What to do with water pressed from a core

Over the past few days we have explored first-hand how different fields of science can be used to help us to better understand what exists beneath our oceans. To help scientists understand what materials are in cores drilled from the bottom of our oceans, a number of experiments from sedimentologists, chemists, paleo climatologists can be conducted. One such experiment involves pressing water from a core sample to test for salinity, or the amount of dissolved material in sea water. Scientists are able to examine salinity values of any unknown water substance by testing the levels of chlorine.

After testing the salinity value of pure sea water in the chemistry lab today, we were provided with a water sample pressed from a core to test.

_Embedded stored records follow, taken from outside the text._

Calculated properties

amorphous multicomponent oxide with In, Ga and Zn cations in a mole ratio of 2:2:1, Ga atom (with a share of the trapped electrons; neighbours O at 1.95, 2.03 and 2.03 Å; nearest metal Zn at 2.50 Å; 2.89 Å from the defect) at interstitial H (charge -1; as a hydroxyl; nearest metals Zn at 2.5 Å, In at 2.7 Å, In at 2.8 Å, Ga at 2.9 Å and Zn at 2.9 Å) / r2SCAN meta-GGA (remark: a learned potential made the glass; it may ionize in a larger cell; metals trap two of the electrons, and in HSE06 such forms are almost never as stable as charge +1; includes a lasting rearrangement of the glass) / gain of s electrons in the atom's sphere (relative to the same atom without the defect): 0.17
amorphous multicomponent oxide with In, Ga and Zn cations in a mole ratio of 1:2:1, In atom (with a share of the trapped electrons; neighbours O at 2.09, 2.18, 2.24, 2.33 and 2.39 Å; nearest metal Ga at 2.59 Å; 1.96 Å from the defect) at an O vacancy (charge 0; the missing O was bonded to 1 In, 1 Ga and 1 Zn; nearest metals Ga at 1.6 Å, Zn at 1.8 Å, In at 2.0 Å, Zn at 3.4 Å and Ga at 3.5 Å) / r2SCAN meta-GGA (remark: a learned potential made the glass) / gain of s electrons in the atom's sphere (relative to the same atom without the defect): 0.07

Calculated properties

compound; space group; system; theory; remark; result; expt.
rhombohedral CsSrCaO₆Br; R3; -; DFT (PBEsol); doubtful; harmonic average of the effective mass of holes over crystal directions 3.563 m0; -
rhombohedral dibismuth tritelluride; R-3m; +1.6% uniaxial deformation along [0001]; rVV10; -; "harmonic average of the effective mass of holes over crystal directions 0.107 m0; energy difference ΔE with respect to the unstrained lattice 0.812 meV per atom; tension-positive uniaxial stress 0.446 GPa"; unstrained Bi2Te3 (R-3m): hole mass = 0.21 m_e (300 K)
Calculated properties

1. CH2CO adsorbed on Ir(111): detailed balance with unit sticking on r²SCAN+rVV10//rev-vdW-DF2 (remark: the same calculation in rev-vdW-DF2 missed its lab check on binding energies) log10 of the desorption rate constant in s⁻¹ (200 °C) -4.2, log10 of the desorption rate constant in s⁻¹ (300 °C) -0.3, log10 of the desorption rate constant in s⁻¹ (400 °C) 2.4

DFT results

[r²SCAN on r²SCAN+rVV10 geometries] clean (0001) face of Al2O3 in the alpha phase, surface Al atom (bonded to 3 O, and to N of the adsorbate; 0.3 Å above the adsorbate-free surface's top heavy atom) beside intact adsorbed HNMe2, coverage 0.73 per nm²: Bader charge on Al in the ground state = 2.46 e, Bader charge on Al in the core-hole state, including the charge of the hole = 2.94 e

Working in pairs, our first test of pure sea water, we had to add about .571 ml of silver nitrate to our mixture. The result we were looking for was for our yellow water sample to turn just the slightest shade of reddish-brown. Our water sample was yellow due to the addition of an indicator substance. My partner Bob was first to test our unknown water sample. Using our experience from testing pure sea water and applying it to our unknown substance we passed the slight reddish-brown indicator color with flying color. With the touch a single touch and the addition of .088 ml of silver nitrate our sample turned a solid reddish-brown color. We all got a good laugh but learned that next time we should start testing our examples using small additions of an indicator substance. But this is what science is all about, experimenting and testing to gain a better understanding of our world. We have to explore and be adventurous in order to solve problems and we learn as we go.